Liberty pays Falwell two years’ base salary in severance deal
Falwell made $1.1 million at Liberty in 2018
Liberty University announced Tuesday that it has paid Jerry Falwell Jr., its embattled and controversial former president and chancellor, two years’ base salary as severance. Falwell resigned on Aug. 25 under a barrage of international media coverage of his alleged role in a sex scandal involving his wife’s admitted affair with a former pool attendant the couple befriended.
Although the university said earlier media reports — in which Falwell himself said he was owed $10.5 million in severance — were incorrect regarding Falwell’s expected compensation, it did not divulge the specific amount paid to Falwell, who was president of the Lynchburg-based private Christian university for 13 years.
The university’s 2018 financial disclosure forms reported Falwell’s total annual compensation was in excess of $1.1 million, with a base pay of $1.09 million. According to a July report in the Chronicle of Higher Education, Falwell’s base salary was $985,911 in 2017, the most recent year’s information provided, and $953,503 in 2016. His total compensation topped $1 million each of those years, including benefits, the report stated.
“Today, Liberty University paid its former president, Jerry Falwell, Jr., the severance owed under his employment contract,” the university’s announcement says. “Media reports regarding the size and terms of the severance to be paid upon the employment separation of Liberty University and Mr. Falwell Jr. are incorrect. As Liberty University has already stated, Mr. Falwell’s severance compensation was dictated by the terms of his pre-existing employment agreement without any adjustment by the university or its board.”
The Washington Post reported Aug. 25 that Falwell said in an interview that his contract entitled him to $10.5 million in severance, in part because he departed from the university without a formal accusation of wrongdoing. He added that he would receive $2.5 million over two years in exchange for not working at a competing institution, and would receive $8 million in retirement after the two years were up. He told the Post that he had signed a contract with the university in July 2019 outlining those terms.
However, in Liberty’s statement, “there was no severance and no retirement negotiated in exchange for Mr.

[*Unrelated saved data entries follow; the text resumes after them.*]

DFT results

amorphous InGaZnO4 of low density (5.53 g/cm³), In atom (bonded to 5 O at 2.07 to 2.20 Å), defect-free, quenched sample 8 by LAK on r2SCAN geometries (remark: such values missed their lab check, which had only other elements; a learned potential made the glass) => quadrupole coupling C_Q of ¹¹⁵In 45 MHz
compound, symmetry, system, functional, remark, highest-frequency Γ mode without LO–TO splitting [cm^-1], experimental value
Mg4GeBr4, P-43m, -, DFT (LDA), without LO-TO splitting, 274, -
ordered AlP0.6As0.4, R3m, -, GFN1-xTB (tight binding), without LO-TO splitting, 426, -
ScAgO2, P63/mmc, -, DFT-PBEsol, without LO-TO splitting, 671, -
TiRu, P4/nmm, -, DFT-PBEsol, without LO-TO splitting, 310, -
SnHfO4, Cmmm, -, DFT (LDA), without LO-TO splitting, 781, -
ordered W0.5Mo0.5S1.25Se0.75, P3m1, +1.2% biaxial strain in the (0001) plane, PET-MAD-S 1.6+D3(BJ) (machine-learned potential), without LO-TO splitting, 423, -
CuBr, Pa-3, -, GFN1-xTB (tight binding), without LO-TO splitting, 182, "CuBr (F-43m): highest zone-centre phonon = 135 cm⁻¹ (77 K, inelastic neutron scattering)"
rock-salt lead monotelluride, -, "+2.4% biaxial strain in the (111) plane, other dimensions held", DFT (LDA), without LO-TO splitting, 32, "unstrained PbTe (Fm-3m): highest zone-centre phonon = 31.7 cm⁻¹ (a transverse optical mode, at 300 K)"
ordered Cd0.8Zn0.2Se0.4Te0.6, Imm2, -, Stillinger-Weber (force field), without LO-TO splitting, 265, -
rutile titanium(IV) oxide, P42/mnm, +0.75% biaxial strain in the (001) plane, DFT-r2SCAN, without LO-TO splitting, 797, "unstrained TiO2 (rutile, P42/mnm): highest zone-centre phonon = 826 cm⁻¹ (Raman)"
SnPbRb2I6, P4/mmm, -, DFT-PBE, without LO-TO splitting, 110, -
aluminium nitride, -, -0.8% uniaxial strain along [0001], DFT-r2SCAN, without LO-TO splitting, 751, "AlN (F-43m): highest zone-centre phonon = 646 cm⁻¹ (film, infrared spectroscopic ellipsometry)"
DFT-HSE06 gives the (010) surface of IrPdSi2 (No. 11) (film 5.3 angstroms in thickness) (remark: doubtful: it includes the strain energy of another functional's geometry) a surface energy of 1.94 J/m². PET-OMAD-S (machine-learned potential) predicts that the (101) surface of Rh2Pt (No. 139) (film 10.5 angstroms in thickness) has a surface energy of 2.36 J/m².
First-principles data

compound  space group  system  method  remark  result  measured
ordered SnS1.2Se0.8  Cm  -  HSE06+D3(BJ)  -  calculated widest gap near the Fermi level 1.625 eV; calculated gap between filled and empty levels 1.625 eV  SnS1.2Se0.8 (alloy, P-3m1): band gap 1.71 eV (300 K, piezoreflectance)
US2O9  P-1  P-for-O substitution (site 1 of 9), site fraction 1/18  r²SCAN  -  calculated widest gap near the Fermi level 1.207 eV; calculated gap between filled and empty levels 1.085 eV  -
Rb3NbSe3Te  R3m  neutral antisite Nb on the Te sublattice, simulation box of 32 atoms  evGW@r2SCAN  -  calculated widest gap near the Fermi level 2.214 eV; calculated gap between filled and empty levels 2.214 eV  -
potassium metaborate (KBO2)  R-3c  neutral vacant B site, simulation box of 48 atoms  HSEsol  -  calculated widest gap near the Fermi level 2.945 eV; calculated gap between filled and empty levels 2.945 eV; net spin moment of the cell 1 μB; largest spin moment on one atom 0.487 μB  -
Pb3SSe2  P21/m  neutral vacant Se site (site 2 of 2), simulation box of 24 atoms  HSE  -  calculated widest gap near the Fermi level 0.411 eV; calculated gap between filled and empty levels 0.411 eV  -
alumina (Al2O3)  Pm  neutral vacant O site (site 1 of 9), simulation box of 30 atoms  DD-r2SCANH  -  calculated widest gap near the Fermi level 5.948 eV; calculated gap between filled and empty levels 5.948 eV  undoped Al2O3 (α (sapphire), R-3c): band gap 8.8 eV
BaOsCoO6  P312  neutral Co self-interstitial, simulation box of 27 atoms  HISS  -  calculated widest gap near the Fermi level 2.576 eV; calculated gap between filled and empty levels 2.576 eV; net spin moment of the cell 0.000 μB; largest spin moment on one atom 0.030 μB  -
GaAlS3  R32  -  GGA-PBEsol  -  calculated widest gap near the Fermi level 1.340 eV; calculated gap between filled and empty levels 1.340 eV  -
CrMn2SbO6  P21/c  -  HSE  not the ground state  calculated widest gap near the Fermi level 3.292 eV; calculated gap between filled and empty levels 3.292 eV; largest spin moment on one atom 4.405 μB  ordered moment 4.8 μB (for Mn, 2 K, neutron powder diffraction)
HfTeH2  R3m  I substituting for Te, 1 in 16  rev-vdW-DF2  -  calculated widest gap near the Fermi level 0.474 eV; calculated gap between filled and empty levels 0.000 eV  -
MgCdZn4O6  P3  Al-for-Zn substitution (site 1 of 2), site fraction 1/12  GGA-PBEsol  -  calculated widest gap near the Fermi level 0.883 eV; calculated gap between filled and empty levels 0.000 eV  -
ordered In0.25Ga0.75As  P3m1  neutral vacant In site, simulation box of 32 atoms  HSE  doubtful  calculated widest gap near the Fermi level 0.668 eV  In0.25Ga0.75As (alloy, F-43m): band gap 1.18 eV (film, strained on GaAs, optical measurement)
RhSbS3  -  sheet  HISS  -  calculated widest gap near the Fermi level 1.425 eV; calculated gap between filled and empty levels 1.425 eV  -
InGa2Al5N8  P-4m2  -  HSE  -  calculated widest gap near the Fermi level 3.757 eV; calculated gap between filled and empty levels 3.757 eV  -
BeCdGe2As4  I-4  Si substituting for Ge (site 1 of 2), 1 in 10  GGA-PBEsol  -  calculated widest gap near the Fermi level 0.402 eV; calculated gap between filled and empty levels 0.402 eV  -
barium magnesium fluoride (BaMgF4)  Cmc21  Cl-for-F substitution (site 3 of 4), with 12.5% chlorine  N12-SX  -  calculated widest gap near the Fermi level 7.473 eV; calculated gap between filled and empty levels 7.473 eV  undoped BaMgF4 (Cmc21): optical gap 9.5 eV (absorption onset from transmission and excitation spectra)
{"compound": "Rb2 Se5", "space_group": "C2/m", "method": "DFT-PBEsol", "me* [mₑ]": 0.38}
{"compound": "O8 Si1 Sr1 V2", "space_group": "P-3", "method": "DFT-r2SCAN", "remark": "doubtful", "me* [mₑ]": 3.69}
{"compound": "Ge3 Se8 Sn1", "space_group": "C2", "method": "DFT (LDA)", "me* [mₑ]": 0.26}
{"compound": "Cs1 Hg2 Se1 Te3 Tl1", "space_group": "P1", "method": "DFT-PBEsol", "me* [mₑ]": 0.33}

DFT results

hexagonal-diamond Ge; MACE-MPA-0 (machine-learned potential); V/N 23.6 Å3/atom [observed: Ge (Fd-3m): volume = 22.64 Å³/atom (298 K, diffraction)]
BaAl2TiO6 in I-42m; GGA-PBEsol; directionally averaged hole effective mass (harmonic mean) 1.106 m_0
Hf1 O8 Sr1 Ta2 in No. 8, +1.5% biaxial strain in the (001) plane, other dimensions held; GGA-PBE; me* 1.24 m_0
Ag1 Cu6 In5 in No. 156; MACE-MPA-0 (machine-learned potential); c44 3.23 GPa; ν (Hill average) 0.460; vL (polycrystal) 2.932 km/s; vt (polycrystal) 0.798 km/s; θD^el 102.5 K
Mo1 Pt1 in No. 187, -3% biaxial strain in the (0001) plane, other dimensions held; GGA-PBEsol (remark: doubtful: differences from other cells or methods may come from unequal k-meshes, smearings or other settings; without LO-TO splitting); highest-frequency Γ mode without LO–TO splitting 240 1/cm
MgCdSSe in Pmm2, -2% biaxial strain in the (001) plane; GGA-PBE; calculated direct band gap 1.679 eV
Fe1 O6 Pb2 Ta1 in No. 12; r²SCAN (remark: doubtful); me* 1.00 m_0
Mo1 O9 W2 in No. 65; GGA-PBE; a-axis length 7.460 Å; length of lattice vector b 12.89 Å; cell length c 3.829 Å; crystal density 5.480 g/cc; mean nearest-neighbour (NN) spacing 1.915 Å
Al1 K1 Te2 in No. 140, -2% biaxial strain in the (001) plane; MACE-MPA-0 (machine-learned potential); V/N 32.6 Å3/atom
ordered Ta0.5Nb0.5C in No. 156; RPBE; density of states N(E) averaged over approximately EF ± 0.4 eV 0.323 states/eV per atom
Ag1 Br6 Cr1 K2 in No. 225; PET-OMat-S (machine-learned potential); isotropic shear modulus μ (Hill approximation) 8.84 GPa; E_Hill 23.71 GPa; c11 39.79 GPa; c12 17.38 GPa; c44 7.54 GPa; ν (Hill average) 0.341
wurtzite CdTe in No. 186; GGA-PBEsol; lowest optical-branch frequency at the BZ center (negative for an imaginary mode) 27.00 1/cm
layered hexagonal AlN in P63/mmc, -1.2% uniaxial strain along [0001]; GGA-PBE (remark: without LO-TO splitting); highest-frequency Γ mode without LO–TO splitting 673 1/cm [observed: AlN (F-43m): highest zone-centre phonon = 646 cm⁻¹ (film, infrared spectroscopic ellipsometry)]
β-HCrO2 in No. 31; LDA (remark: not the ground state); ΔEf -1.88 eV/atom [observed: Cr2O3(H2O) (phase not stated): formation enthalpy = -358 kcal/mol (298 K)]
ScAlO3 in R32, +2% uniaxial strain along [0001]; PET-OMAD-S+D3(BJ) (machine-learned potential); V/N 10.0 Å3/atom [observed: unstrained ScAlO3 (Pnma): volume = 9.30 Å³/atom (283 K, diffraction)]
γ-TiAl in P4/mmm, at 6 GPa; GGA-PBE; density of states N(E) averaged over approximately EF ± 0.2 eV 0.877 states/eV per atom; average band velocity magnitude at EF 3.756 10⁵ m/s
ordered AlP0.5Sb0.5 in No. 160, -1.6% biaxial strain in the (0001) plane; GGA-PBEsol; a-axis length 4.041 Å; cell length c 20.42 Å; crystal density 3.566 g/cc; mean nearest-neighbour (NN) spacing 2.437 Å; shortest bond length from P to its first coordination sphere 2.369 Å; longest P–neighbour distance in the first coordination sphere 2.435 Å
ordered AlTe0.5Se0.5, freestanding sheet, +2% biaxial strain in its plane; GGA-PBEsol (remark: doubtful); ionization potential 5.50 eV
tridymite-type AlPO4 in No. 186; PBE+D4; calculated direct band gap 5.598 eV
MoP in P63/mmc; LDA; crystal density 7.521 g/cc; mean nearest-neighbour (NN) spacing 2.434 Å; a-axis length 3.186 Å; cell length c 6.377 Å; mean P-site bond distance (CN = 6) 2.434 Å [observed: MoP (P-6m2): density = 7.2 g/cm³ (X-ray)]
Pb3 S2 Se2 Sn1 in No. 47; GGA-PBE; longest Pb–neighbour distance in the first coordination sphere 3.082 Å
Se1 Te6 Zn7 in No. 166; LDA; V/N 21.7 Å3/atom
CdScS2Cl in P2/m; LDA; calculated band gap 0.77 eV
Mg1 O6 Zn5 in No. 156, +2% biaxial strain in the (0001) plane; GGA-PBEsol (remark: doubtful: the differences between the cells may be largely numerical noise or rounding); directionally averaged hole effective mass (harmonic mean) 0.565 m_0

Falwell’s resignation last month. By his pre-existing contract, Mr. Falwell is entitled to two years’ base salary as severance. Additional compensation that Mr. Falwell receives under his agreement following his resignation are only accrued retirement benefits. These accrued retirement payments reflect reasonable terms after 30 years of service to Liberty, with 13 as university president.”
With more than 110,000 students enrolled, most of them online, Liberty is Virginia’s largest school by enrollment and is the nation’s second-largest online university, behind the University of Phoenix.
Falwell, who was the university’s general counsel before becoming president in 2007, is broadly credited for bringing Liberty out of deep debt to its current financial strength, including a $1.59 billion endowment as of 2019. The university also dramatically increased online enrollment during his tenure, completed more than $1 billion in construction projects and built an impressive athletics program.
Falwell resigned as president and chancellor in August, after a young man came forward with allegations that he had been involved in a sexual relationship with Falwell’s wife, Becki, for several years with Falwell’s full knowledge, and that Jerry Falwell had participated by watching the two have sex. Falwell has denied all involvement in the physical relationship, although Falwell acknowledged in an interview that his wife had an affair with the man.
In an August report in Reuters, Giancarlo Granda, now 29, said he met the Falwells in 2012 when he was a 20-year-old pool attendant at the luxury Fontainebleau Hotel in Miami. Granda later began a business partnership with the Falwells’ son, Trey Falwell, running a youth hostel out of a $4.65 million investment property in Miami Beach. According to the article, Trey Falwell’s parents gave him the money to purchase the property.
According to the Reuters article, Granda, who has since graduated from Georgetown Law School, tried to extract himself from his financial and personal relationship with the Falwells in 2018, but the couple wouldn’t buy out his part of the Miami property. The relationship soured, and Granda said in text messages to the couple that he would have to go public with his story, the article said. Falwell responded that Granda was trying to extort the couple, which Granda has denied.
At the time of the Reuters article’s release, Falwell had already taken an indefinite leave of absence at the request of the Liberty University board, and former board chairman Jerry Prevo is currently the university’s interim president. In August following Falwell’s resignation, the university said it had hired an outside firm to investigate Liberty’s finances, real estate holdings and other business dealings during Falwell’s tenure as president.
Falwell said via text message Tuesday that he is not doing media interviews.